Work to be completed
List every date line and post title in the blog text, in order of appearance.

Exercise text
- Opening Delimiter -

Thursday, July 31, 2014

Three Interesting Things

1. Having tried to help a friend find an appropriately sized, not terrible, girl fan t-shirt at a convention, I was interested to listen to the Nerdist Writers podcast with the folks from Her Universewhich creates licensed stuff for girl like people.  Will definitely be taking a closer look through their catalog.
2. V.E. aka Victoria Schwab had a great post about making yourself ready for change.
3. I polished off Courtney Milan's The Suffragette Scandal on the plane to San Antonio last week.  In it, Free's suffragette newspaper has a column called ask a man.  There is a tumblr and you can go ask a man yourself, or read the other answers. 

Monday, July 28, 2014

RWA San Antonio

Apologies for blog darkness last week, but I had a family thing and then turned right around for RWA and well, internet was spotty at the hotel, and my intentions to communicate via non-twitter means disappeared in a cloud.

- Closing Delimiter -

Data provided
- Opening Delimiter -

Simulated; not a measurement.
{"formula": "CaSn(BO3)2", "space_group": "R-3", "property": "surface energy and band edges", "of": {"face": "(1 0 -1 4)", "termination": "O, with O at 0.27 Å and B at 0.83 Å beneath it as cut"}, "method": {"name": "r²SCAN on a slab, with HSE06 for the band edges that are marked so", "program": "dft", "known_error": "In our tests on ten faces, ionisation energies were on average 0.4 eV off in HSE06 and 0.8 in r²SCAN, and up to 1.1 and 1.7 too low (MgO), and seven faces' affinities 0.3 and 0.4 eV off on average, and up to 0.9 and 1.2; the surface energy is untested."}, "notes": ["The band edges are the crystal's own, and leave out the face's states in the gap.", "The cut breaks 5.3 Ca–O (2.37 Å) and 5.3 Sn–O (2.06 Å) bonds per nm², for the two new faces together.", "The slab is bare and stoichiometric. A learned potential (PET-OMat) chose its cut and starting positions, from which r²SCAN relaxed it, with its middle held. A reconstruction may have been missed.", "The values leave out spin–orbit coupling.", "The remaining notes are on the crystal's structure and ground state.", "The gap in r²SCAN is typically 20 to 30% too narrow, by our tests."], "values": {"surface_energy_J_per_m2": 0.95, "ionisation_energy_eV": 7.44, "electron_affinity_eV": 2.71, "ionisation_energy_hse06_eV": 8.28, "electron_affinity_hse06_eV": 2.4, "gap_at_face_eV": 3.39, "filled_surface_states_above_valence_top_eV": 0.81, "empty_surface_states_below_conduction_bottom_eV": 0.52, "tensile_surface_stress_averaged_over_directions_N_per_m": 1.4, "outer_atoms_move_out_from_slab_middle_A": {"O": -0.23}}, "structure": {"cell": {"a": 4.868, "c": 16.104}, "sites": [["Ca", "3a", 0, 0, 0], ["Sn", "3b", 0, 0, 0.5], ["B", "6c", 0, 0, 0.2396], ["O", "18f", 0.0292, 0.7331, 0.2419]], "relaxed_in": "r²SCAN", "starting_structure": "a measured one from the Crystallography Open Database", "slab": {"atoms": 60, "thickness_A": 17.5, "surface_cell": {"a": 4.87, "b": 7.77, "gamma": 90.0}}}, "ground_state": {"method": "r²SCAN", "program": "dft", "energy_above_hull_meV_per_atom": 0, "magnetic_order": "none"}, "run_times": {"this_property": ["The learned potential PET-OMat, first guess at the structure, which DFT may not use (10 atoms): 20 s on 4 vCPUs (AMD EPYC).", "The learned potential PET-OMat, screening and relaxations of candidate slabs, 3 runs (at most 128 atoms): from 67 s (1 face) to 10 min (14 faces) on 16 vCPUs, summing to 13 min.", "r²SCAN relaxation in a fixed cell (30 atoms, 12 k-points, cell with vacuum, 7 steps): 27 s on 4 vCPUs (Intel Xeon 6975P-C).", "r²SCAN single point, 3 runs: from 10 s (10 atoms, 140 k-points) to 20 s (30 atoms, 20 k-points, cell with vacuum) on 4 vCPUs (Intel Xeon), summing to 40 s.", "r²SCAN relaxation in a fixed cell, 5 runs (cell with vacuum): from 36 s (60 atoms, 12 k-points, 6 steps) to 48 s (60 atoms, 8 k-points, 5 steps) on 16 vCPUs (Intel Xeon), summing to 3.4 min.", "r²SCAN single point, 7 runs: from 4 s (20 atoms, 75 k-points) to 67 s (80 atoms, 15 k-points, cell with vacuum) on 16 vCPUs, summing to 3.2 min.", "r²SCAN single point, 2 runs (6 k-points, cell with vacuum): 28 s (30 atoms) and 53 s (40 atoms) on 4 vCPUs (Intel Xeon).", "r²SCAN single point with band energies, 3 runs (bands at 29 k-points, cell with vacuum): from 99 s (60 atoms, 15 k-points) to 2.6 min (80 atoms, 15 k-points) on 16 vCPUs (Intel Xeon), summing to 6.2 min.", "r²SCAN single point with band energies, 2 runs (10 atoms, bands at 1 k-point): 10 s (81 k-points) and 11 s (4×4×4 k-mesh) on 4 vCPUs (Intel Xeon).", "HSE06 single point (10 atoms, 4×4×4 k-mesh): 6 s on 16 vCPUs (AMD EPYC).", "HSE06 single point, 3 runs (6 k-points, cell with vacuum): from 60 s (30 atoms) to 2.1 min (40 atoms) on 16 vCPUs (Intel Xeon), summing to 4.5 min.", "Together these used 8.3 vCPU-hours.", "These runs were for 3 cuts of its faces together."]}}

- Closing Delimiter -

Reply
- Thursday, July 31, 2014
- Three Interesting Things
- Monday, July 28, 2014
- RWA San Antonio